Excerpt —
────────
Chris George will remember Saturday evening, Nov. 9, 2019, forever.
The Colby College senior from North Kingstown played the football game of his life, one of those highlight films that every kid dreams of. Final game of the season. Final game of his career. A final quarter you can’t make up. All against a bitter archrival.
George, a 5-foot-9, 195-pound running back, rushed for 151 yards on 20 carries, caught two passes for 32 yards and scored four touchdowns as Colby rallied from a 14-point deficit in the fourth quarter and stunned Bowdoin, 47-34, under the lights at Bowdoin’s Whittier Field in Brunswick, Maine.
George’s heroics helped the Mules win the Colby-Bates-Bowdoin (CBB) championship for the second consecutive season. Colby defeated Bates, 23-20, on Oct. 26. Colby finished 2-7 overall, Bowdoin 0-9.
────────
Goal of the exercise —
Use the football article to answer these questions.
(a) Where is Chris George from?
(b) How many yards did he gain rushing against Bowdoin, and on how many carries?
(c) What was the score when Colby defeated Bates on Oct. 26?

Data extract —
────────
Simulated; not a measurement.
{"formula": "Cs3AtCl2", "space_group": "P-3m1", "property": "effective masses", "method": {"name": "r²SCAN+rVV10 without spin–orbit coupling or phonons, as the bare bands' conductivity masses, averaged over each edge's carriers at 300 K", "program": "The DFT code and BoltzTraP2 26.3.1"}, "notes": ["A carrier's mass is the harmonic mean over directions.", "The distance to the next band is the least at one k-point, among the states within 0.1 eV of the edge.", "Spin–orbit coupling on its heavy atoms can change the masses markedly.", "Spin–orbit coupling splits a degenerate valence top, and can make the holes' density-of-states mass lighter.", "Values are capped at 50 mₑ. A heavier mass is only rough, and the interpolation's noise can make it far too light.", "The remaining notes are on the crystal's structure and ground state.", "Nearly all the compounds of At from which the hull is built are copies of like elements' compounds, so a missing competing phase is likelier than usual.", "Spin–orbit coupling, left out unless a result names it, is strong in At. In our r²SCAN tests it raised four astatides' formation energies by 0.2 eV per At atom, lowered KAtF₄'s by as much, and narrowed the astatides' gaps by up to 0.9 eV.", "The gap in r²SCAN+rVV10 is typically 20 to 30% too narrow, by our tests.", "With spin–orbit coupling a gap in r²SCAN+rVV10 is usually too narrow, so it needn't be nearer the real one than the gap without."], "caution": "Some of these results are doubtful; see the notes after them.", "structure": {"cell": {"a": 5.099, "c": 12.467}, "sites": [["Cs", "1a", 0, 0, 0], ["Cs", "2d", "1/3", "2/3", 0.2999], ["At", "1b", 0, 0, 0.5], ["Cl", "2d", "1/3", "2/3", 0.8503]], "relaxed_in": "r²SCAN+rVV10", "starting_structure": "a guess, made by putting other elements into another crystal's structure, with its cell estimated from like compounds, by learned potentials and a fit to DFT's volumes"}, "values": {"electron_mass_mₑ": 0.38, "electron_masses_by_direction_mₑ": {"in the ab plane": 0.38, "along c": 0.37}, "electron_density_of_states_mass_mₑ": 0.37, "effective_density_of_conduction_states_at_300_K_per_cm3": 5.6e+18, "conduction_bottom_at": "Γ", "distance_to_the_next_conduction_band_eV": 1.26, "hole_mass_mₑ": 3.9, "hole_masses_by_direction_mₑ": {"in the ab plane": 2.6, "along c": "over 50"}, "hole_density_of_states_mass_mₑ": 6.5, "effective_density_of_valence_states_at_300_K_per_cm3": 4.2e+20, "valence_top_at": "Γ", "distance_to_the_next_valence_band_eV": 0.0}, "ground_state": {"method": "r²SCAN+rVV10", "program": "dft", "energy_above_hull_meV_per_atom": 51, "magnetic_order": "none"}, "notes_on_the_results": {"notes": ["Holes, whose edge lies at Γ: 2.59 mₑ in the ab plane and 2800 along c, with a harmonic mean of 3.88. Their density-of-states mass, with all bands and valleys, is 6.52 mₑ. Two bands meet at the edge, to within 5 meV."], "on_the_method": {"known_error": "We have no test on bands as narrow as its holes', whose masses depend strongly on the functional, and whose real carriers often hop as small polarons."}}, "run_times": {"this_property": ["r²SCAN+rVV10 single point with band energies, 2 runs (6 atoms, 50 k-points): 8 s (bands at 31 k-points) and 8 s (bands at 22 k-points) on 4 vCPUs (AMD EPYC).", "r²SCAN+rVV10 single point with band energies, 4 runs (6 atoms, 50 k-points): from 8 s (bands at 90 k-points) to 17 s (bands at 140 k-points) on 16 vCPUs, summing to 49 s.", "BoltzTraP2, band interpolation and Boltzmann transport (6 atoms, 3 bands, 259 irreducible k-points): 10 s on 4 vCPUs (AMD EPYC).", "Together these used 15 vCPU-minutes."]}}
────────
Reply to the exercise —
(a) Chris George is from North Kingstown.
(b) He rushed for 151 yards on 20 carries.
(c) Colby defeated Bates by a score of 23-20.